◆ **DESCRIPTION OF THE TASK**: As the answer, set down the lines below from the one containing "KEu(SO4)2 (P-3m1) /" through the one containing "CdSnBi2 (I-42d) /", exactly and inclusively, and no others.

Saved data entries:

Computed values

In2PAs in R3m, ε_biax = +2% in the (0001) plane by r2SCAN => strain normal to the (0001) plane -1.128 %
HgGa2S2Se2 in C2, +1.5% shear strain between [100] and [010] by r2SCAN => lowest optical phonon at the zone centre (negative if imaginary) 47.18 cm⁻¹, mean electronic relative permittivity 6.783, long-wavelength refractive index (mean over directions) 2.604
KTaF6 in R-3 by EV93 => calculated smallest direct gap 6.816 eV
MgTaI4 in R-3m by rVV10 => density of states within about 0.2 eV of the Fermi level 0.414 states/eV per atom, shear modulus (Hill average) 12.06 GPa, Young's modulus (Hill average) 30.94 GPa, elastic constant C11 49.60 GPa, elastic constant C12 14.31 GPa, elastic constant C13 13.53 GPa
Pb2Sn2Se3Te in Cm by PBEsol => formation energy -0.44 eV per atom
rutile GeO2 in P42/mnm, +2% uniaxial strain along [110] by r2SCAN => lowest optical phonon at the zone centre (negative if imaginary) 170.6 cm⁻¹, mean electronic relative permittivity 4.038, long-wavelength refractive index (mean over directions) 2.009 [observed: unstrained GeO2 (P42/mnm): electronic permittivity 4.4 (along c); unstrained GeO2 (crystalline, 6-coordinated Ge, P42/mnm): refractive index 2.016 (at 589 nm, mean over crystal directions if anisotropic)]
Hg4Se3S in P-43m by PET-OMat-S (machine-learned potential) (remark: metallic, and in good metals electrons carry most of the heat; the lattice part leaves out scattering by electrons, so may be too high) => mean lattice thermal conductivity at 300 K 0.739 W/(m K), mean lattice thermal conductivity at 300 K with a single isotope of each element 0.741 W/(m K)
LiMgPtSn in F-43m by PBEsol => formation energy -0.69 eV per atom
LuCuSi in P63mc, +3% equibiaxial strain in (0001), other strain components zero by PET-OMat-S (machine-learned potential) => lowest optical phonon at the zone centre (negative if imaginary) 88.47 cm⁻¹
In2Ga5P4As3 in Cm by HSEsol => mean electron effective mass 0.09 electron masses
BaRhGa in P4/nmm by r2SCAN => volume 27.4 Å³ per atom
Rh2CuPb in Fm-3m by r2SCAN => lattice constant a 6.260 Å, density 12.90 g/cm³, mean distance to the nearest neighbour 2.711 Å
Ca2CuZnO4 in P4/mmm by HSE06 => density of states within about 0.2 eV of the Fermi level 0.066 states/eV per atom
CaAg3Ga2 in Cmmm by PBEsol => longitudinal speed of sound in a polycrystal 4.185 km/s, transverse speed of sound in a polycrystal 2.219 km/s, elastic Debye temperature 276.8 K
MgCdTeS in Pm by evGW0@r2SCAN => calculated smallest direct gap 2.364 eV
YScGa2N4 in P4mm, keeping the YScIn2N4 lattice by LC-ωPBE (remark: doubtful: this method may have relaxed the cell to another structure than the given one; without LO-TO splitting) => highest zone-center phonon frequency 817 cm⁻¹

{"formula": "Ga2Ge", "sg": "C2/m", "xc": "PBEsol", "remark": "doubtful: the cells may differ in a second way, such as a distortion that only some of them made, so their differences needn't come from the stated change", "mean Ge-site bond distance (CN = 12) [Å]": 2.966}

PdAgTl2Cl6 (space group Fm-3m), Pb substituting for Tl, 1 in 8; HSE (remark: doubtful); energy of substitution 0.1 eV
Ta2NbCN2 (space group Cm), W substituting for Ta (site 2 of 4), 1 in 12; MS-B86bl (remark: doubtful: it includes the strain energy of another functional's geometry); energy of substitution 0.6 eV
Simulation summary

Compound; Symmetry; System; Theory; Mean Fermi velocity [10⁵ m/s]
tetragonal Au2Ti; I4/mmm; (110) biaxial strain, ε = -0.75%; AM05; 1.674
* * *
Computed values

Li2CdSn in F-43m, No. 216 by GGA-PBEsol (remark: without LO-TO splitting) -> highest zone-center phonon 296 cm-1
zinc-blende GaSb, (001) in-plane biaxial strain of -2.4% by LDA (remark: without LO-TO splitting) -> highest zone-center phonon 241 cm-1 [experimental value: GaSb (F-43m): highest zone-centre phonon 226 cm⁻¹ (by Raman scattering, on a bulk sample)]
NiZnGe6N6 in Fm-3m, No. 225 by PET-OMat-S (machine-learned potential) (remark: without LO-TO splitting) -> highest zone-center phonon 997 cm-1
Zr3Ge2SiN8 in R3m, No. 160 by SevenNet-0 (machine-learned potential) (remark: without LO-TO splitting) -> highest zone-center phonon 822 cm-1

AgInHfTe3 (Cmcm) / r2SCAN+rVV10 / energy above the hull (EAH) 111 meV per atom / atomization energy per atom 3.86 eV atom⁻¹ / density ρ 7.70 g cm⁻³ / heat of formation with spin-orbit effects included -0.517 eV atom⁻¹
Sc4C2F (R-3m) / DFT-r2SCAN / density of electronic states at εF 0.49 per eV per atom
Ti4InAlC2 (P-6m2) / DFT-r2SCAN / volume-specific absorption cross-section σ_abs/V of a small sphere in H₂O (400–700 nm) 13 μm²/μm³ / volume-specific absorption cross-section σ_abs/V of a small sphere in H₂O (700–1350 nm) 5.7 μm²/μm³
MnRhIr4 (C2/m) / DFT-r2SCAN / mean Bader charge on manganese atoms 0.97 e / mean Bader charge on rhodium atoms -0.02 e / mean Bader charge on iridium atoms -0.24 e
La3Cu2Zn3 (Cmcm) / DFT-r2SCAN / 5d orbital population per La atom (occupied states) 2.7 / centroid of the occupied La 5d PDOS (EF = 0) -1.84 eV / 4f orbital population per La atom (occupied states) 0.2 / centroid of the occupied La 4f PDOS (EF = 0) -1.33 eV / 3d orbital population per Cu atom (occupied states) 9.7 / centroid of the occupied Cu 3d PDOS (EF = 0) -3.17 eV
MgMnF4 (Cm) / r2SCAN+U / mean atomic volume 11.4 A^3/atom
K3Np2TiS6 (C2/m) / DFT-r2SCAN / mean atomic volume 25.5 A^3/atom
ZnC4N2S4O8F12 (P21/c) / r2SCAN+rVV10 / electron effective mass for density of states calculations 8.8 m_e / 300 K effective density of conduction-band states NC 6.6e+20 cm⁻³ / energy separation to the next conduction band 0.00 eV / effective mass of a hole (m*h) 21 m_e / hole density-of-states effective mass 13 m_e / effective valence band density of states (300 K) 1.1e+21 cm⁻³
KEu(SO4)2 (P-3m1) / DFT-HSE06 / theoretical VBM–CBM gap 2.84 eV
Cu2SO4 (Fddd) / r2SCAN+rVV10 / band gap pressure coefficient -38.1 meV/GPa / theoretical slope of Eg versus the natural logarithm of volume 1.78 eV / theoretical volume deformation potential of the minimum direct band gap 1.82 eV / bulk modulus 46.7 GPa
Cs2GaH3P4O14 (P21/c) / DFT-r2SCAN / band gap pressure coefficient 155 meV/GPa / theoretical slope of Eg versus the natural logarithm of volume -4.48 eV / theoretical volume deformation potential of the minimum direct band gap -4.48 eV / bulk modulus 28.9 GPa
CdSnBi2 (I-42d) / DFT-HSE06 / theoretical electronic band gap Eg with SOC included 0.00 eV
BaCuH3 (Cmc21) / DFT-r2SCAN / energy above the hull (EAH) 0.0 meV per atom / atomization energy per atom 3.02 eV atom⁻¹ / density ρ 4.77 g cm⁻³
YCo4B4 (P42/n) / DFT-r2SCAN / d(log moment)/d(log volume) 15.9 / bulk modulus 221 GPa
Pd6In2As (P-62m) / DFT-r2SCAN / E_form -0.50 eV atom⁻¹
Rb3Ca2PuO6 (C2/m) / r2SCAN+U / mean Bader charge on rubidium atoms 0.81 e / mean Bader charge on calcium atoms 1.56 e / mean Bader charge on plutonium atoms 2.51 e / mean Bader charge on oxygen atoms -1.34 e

◆ **WRITTEN RESPONSE**:
KEu(SO4)2 (P-3m1) / DFT-HSE06 / theoretical VBM–CBM gap 2.84 eV
Cu2SO4 (Fddd) / r2SCAN+rVV10 / band gap pressure coefficient -38.1 meV/GPa / theoretical slope of Eg versus the natural logarithm of volume 1.78 eV / theoretical volume deformation potential of the minimum direct band gap 1.82 eV / bulk modulus 46.7 GPa
Cs2GaH3P4O14 (P21/c) / DFT-r2SCAN / band gap pressure coefficient 155 meV/GPa / theoretical slope of Eg versus the natural logarithm of volume -4.48 eV / theoretical volume deformation potential of the minimum direct band gap -4.48 eV / bulk modulus 28.9 GPa
CdSnBi2 (I-42d) / DFT-HSE06 / theoretical electronic band gap Eg with SOC included 0.00 eV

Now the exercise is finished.